What you need to do
A - List the titles of all five numbered steps that the provided passage gives under "Request Lifecycle", using for each one only the words before the arrow.
B - Decide whether each statement agrees with the provided passage, answering yes or no and quoting the words that settle it: (i) Apart from configuration and alert state, Grafana stores time-series data itself. (ii) Each panel sends its query to the Grafana backend. (iii) Data frames are sent back to the frontend.
C - According to the provided passage, what does the browser load when a user opens a dashboard?

------ Provided passage ------

Skip to content

How Grafana Works

Core Mechanism

Grafana is fundamentally a query, transform, and visualize engine. It does not store time-series data itself (except for configuration and alert state). Instead, it proxies queries to external data sources and renders the results in a browser.

Request Lifecycle

  1. User opens a dashboard → browser loads the dashboard JSON model
  2. Panel queries are dispatched → each panel sends its query to the Grafana backend
  3. Backend proxies to data source → Grafana translates the query and forwards it to the appropriate backend (Prometheus, Loki, SQL, etc.) using the configured data-source plugin
  4. Results are returned → data frames are sent back to the frontend
  5. Frontend renders → React-based panel plugins render the visualization
sequenceDiagram
    participant User as Browser
    participant GF as Grafana Server
    participant DS as Data Source<br/>(Prometheus, Loki, etc.)

    User->>GF: Open Dashboard
    GF-->>User: Dashboard JSON + Panel Config
    User->>GF: Execute Panel Queries
    GF->>DS: Proxy Query (PromQL, LogQL, SQL...)

------ Data shown ------

Al 6.181 13.042 9.855
Al 17.221 13.032 9.861
Al 8.945 13.128 9.878
Al 14.462 13.122 9.884
Al 11.705 13.151 9.893
Al 40.7 14.858 10.611
Al 43.454 15.017 10.633
Al 21.405 15.164 10.648
Al 7.418 22.407 10.643
Al 16.018 22.412 10.64
Al 10.284 22.468 10.636
Al 13.15 22.47 10.635
Al 1.99 15.178 10.651
Al 4.758 15.325 10.664
Al 18.647 15.317 10.664
Al 7.536 15.433 10.673
Al 15.876 15.428 10.674
Al 10.318 15.488 10.68
Al 13.099 15.486 10.681
Al 43.008 22.048 10.684
Al 1.674 22.179 10.666
Al 4.548 22.304 10.654
Al 18.89 22.308 10.651
Al 17.525 24.662 11.449
Al 8.822 24.751 11.437
Al 11.72 24.79 11.431
Al 14.621 24.756 11.435
Al 0.112 24.398 11.485
Al 3.02 24.534 11.468
Al 5.922 24.658 11.452
Al 10.255 27.081 12.225
Al 13.195 27.084 12.224
Al 38.201 0.82 0.839
Al 26.466 0.899 0.833
Al 23.526 1.057 0.801
Al 32.339 0.738 0.871
Al 35.276 0.74 0.86
Al 29.395 0.794 0.864
Al 33.776 17.037 1.519
Al 36.505 17.045 1.539
Al 28.35 17.131 1.548
Al 31.06 17.14 1.526
Al 33.805 3.032 1.648
Al 27.992 3.135 1.636
Al 30.899 3.056 1.647
Al 36.702 3.073 1.64
Al 25.086 3.259 1.615
Al 39.252 17.133 1.583
Al 25.606 17.255 1.577
Al 22.859 17.439 1.616
Al 32.406 19.507 2.129
Al 35.094 19.442 2.178
Al 29.761 19.614 2.151
Al 37.788 19.42 2.322
Al 27.073 19.525 2.311
Al 32.405 12.332 2.388
Al 35.184 12.339 2.392
Al 29.63 12.378 2.393
Al 26.858 12.484 2.405
Al 40.493 19.575 2.419
Al 24.358 19.713 2.416
Al 22.018 26.722 2.446
Al 21.587 19.868 2.452
Al 36.865 26.319 2.533
Al 27.939 26.395 2.524
Al 39.821 26.449 2.491
Al 24.978 26.541 2.484
Al 30.9 26.316 2.574
Al 33.891 26.286 2.556
Al 31.037 14.71 3.168
Al 33.792 14.68 3.173
Al 36.551 14.706 3.195
Al 28.283 14.775 3.193
Al 39.317 14.79 3.222
Al 25.529 14.909 3.223
Al 33.816 0.742 3.327
Al 27.924 0.849 3.312
Al 30.865 0.767 3.335
Al 36.738 0.772 3.309
Al 39.665 0.882 3.284
Al 24.997 0.975 3.278
Al 22.779 15.078 3.255
Al 41.546 21.978 3.322
Al 23.251 22.106 3.308
Al 20.34 22.247 3.282
Al 38.561 21.837 3.406
Al 26.255 21.945 3.362
Al 32.224 21.831 3.529
Al 35.382 21.79 3.545
Al 29.421 21.904 3.497
Al 32.426 17.045 3.976
Al 35.137 17.045 3.976
Al 29.705 17.088 3.987
Al 37.876 17.078 4.02
Al 26.981 17.192 4.015
Al 32.353 3.035 4.109
Al 35.256 3.047 4.106
Al 29.445 3.089 4.103
Al 26.538 3.195 4.086
Al 40.62 17.214 4.062
Al 24.24 17.356 4.054
Al 21.483 17.524 4.089
Al 24.874 24.283 4.133
Al 21.908 24.458 4.106
Al 33.828 24.021 4.24
Al 36.928 24.042 4.186
Al 27.897 24.128 4.181
Al 39.93 24.178 4.152
Al 30.87 24.127 4.362
Al 31.091 19.436 4.644
Al 33.755 19.473 4.598
Al 36.438 19.409 4.704
Al 28.438 19.517 4.694
Al 31.017 12.358 4.849
Al 39.132 19.492 4.837
Al 25.735 19.627 4.83
Al 33.792 12.331 4.85
Al 28.245 12.429 4.859
Al 36.576 12.361 4.856
Al 25.475 12.55 4.872
Al 41.862 19.655 4.901
Al 22.982 19.795 4.895
Al 20.191 19.936 4.916
Al 41.291 26.52 4.934
Al 23.492 26.634 4.926
Al 32.412 26.328 5.044
Al 35.382 26.286 4.999
Al 29.401 26.374 5.029
Al 38.347 26.377 4.97
Al 26.455 26.462 4.966
Al 29.663 14.742 5.637
Al 32.412 14.694 5.628
Al 35.169 14.689 5.639
Al 23.525 1.058 5.721
Al 37.936 14.738 5.665
Al 26.905 14.833 5.663
Al 24.152 14.989 5.694
Al 32.338 0.742 5.795
Al 35.28 0.75 5.783
Al 29.396 0.797 5.788
Al 38.203 0.823 5.757
Al 26.464 0.903 5.757
Al 40.071 21.906 5.811
Al 24.722 22.025 5.79
Al 21.79 22.179 5.752
Al 37.015 21.793 5.931
Al 27.756 21.878 5.901
Al 30.848 21.82 6.042
Al 33.887 21.796 6.042
Al 33.78 17.046 6.436
Al 31.066 17.069 6.446
Al 25.087 3.258 6.533
Al 36.507 17.043 6.456
Al 28.34 17.121 6.461
Al 39.25 17.134 6.501
Al 25.603 17.256 6.493
Al 22.86 17.439 6.532
Al 33.803 3.033 6.569
Al 27.993 3.137 6.554
Al 30.9 3.054 6.569
Al 36.702 3.075 6.558
Al 38.44 24.105 6.632
Al 26.354 24.195 6.623
Al 41.407 24.252 6.591
Al 23.384 24.373 6.58
Al 20.444 24.531 6.551
Al 35.433 24.025 6.678
Al 32.382 24.045 6.789
Al 29.356 24.062 6.765
Al 35.119 19.415 7.105
Al 29.736 19.468 7.141
Al 32.427 19.487 7.094
Al 37.796 19.42 7.236
Al 27.05 19.515 7.232
Al 32.404 12.336 7.308
Al 35.182 12.339 7.31
Al 29.63 12.384 7.311
Al 26.859 12.482 7.322
Al 40.495 19.575 7.335
Al 24.342 19.704 7.328
Al 21.583 19.868 7.368
Al 36.871 26.332 7.448
Al 39.821 26.446 7.411
Al 24.977 26.548 7.404
Al 22.019 26.72 7.367
Al 30.901 26.33 7.487
Al 33.908 26.307 7.477
Al 27.93 26.402 7.456
Al 31.037 14.704 8.09
Al 33.786 14.688 8.09
Al 36.553 14.699 8.109
Al 28.285 14.779 8.108
Al 39.319 14.788 8.14
Al 25.522 14.896 8.137
Al 30.863 0.74 8.249
Al 33.807 0.731 8.25
Al 27.934 0.84 8.23
Al 36.745 0.779 8.233
Al 39.666 0.883 8.202
Al 24.993 0.978 8.198
Al 22.775 15.073 8.171
Al 41.549 21.978 8.241
Al 23.253 22.103 8.222
Al 20.339 22.247 8.202
Al 38.564 21.839 8.317
Al 26.269 21.921 8.32
Al 35.379 21.769 8.503
Al 29.409 21.809 8.566
Al 32.367 21.827 8.591
Al 35.14 17.025 8.899
Al 29.711 17.088 8.914
Al 32.412 17.058 8.901
Al 37.88 17.072 8.937
Al 26.962 17.153 8.934
Al 32.348 3.032 9.028
Al 35.252 3.044 9.023
Al 29.449 3.087 9.021
Al 26.542 3.192 9.002
Al 40.622 17.213 8.978
Al 24.226 17.342 8.974
Al 21.478 17.52 9.006
Al 21.91 24.455 9.022
Al 36.931 24.039 9.12
Al 27.832 24.121 9.123
Al 39.931 24.176 9.065
Al 24.876 24.276 9.059
Al 30.883 24.036 9.224
Al 33.947 24.07 9.168
Al 33.79 19.404 9.533
Al 28.362 19.411 9.622
Al 36.461 19.396 9.63
Al 31.067 19.582 9.568
Al 25.689 19.601 9.75
Al 33.791 12.335 9.766
Al 28.246 12.431 9.775
Al 31.017 12.35 9.768
Al 36.574 12.361 9.775
Al 25.477 12.55 9.79
Al 39.14 19.492 9.755
Al 41.866 19.655 9.818
Al 22.966 19.789 9.816
Al 20.186 19.937 9.835
Al 23.502 26.63 9.841
Al 29.416 26.33 9.928
Al 32.4 26.29 9.941
Al 35.4 26.31 9.934
Al 38.342 26.375 9.887
Al 26.455 26.466 9.889
Al 41.292 26.519 9.852
Al 32.407 14.7 10.549
Al 29.665 14.747 10.56
Al 35.165 14.688 10.557
Al 37.933 14.739 10.587
Al 26.907 14.836 10.585
Al 24.151 14.986 10.616
Al 40.073 21.907 10.727
Al 24.727 22.019 10.707
Al 21.79 22.179 10.669
Al 27.927 21.842 10.859
Al 37.017 21.794 10.86
Ru 30.918 21.913 10.913
Al 33.759 21.784 10.957
Al 26.4 24.171 11.539
Al 41.403 24.252 11.509
Al 23.385 24.374 11.496
Al 20.445 24.53 11.469
Al 29.446 24.042 11.593
Al 32.316 24.024 11.633
Al 35.375 23.998 11.607
Al 38.444 24.107 11.551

------

Answers by item number
A -
- User opens a dashboard
- Panel queries are dispatched
- Backend proxies to data source
- Results are returned
- Frontend renders

B -
(i) No: "It does not store time-series data itself (except for configuration and alert state)."
(ii) Yes: "each panel sends its query to the Grafana backend"
(iii) Yes: "data frames are sent back to the frontend"

C - The dashboard JSON model.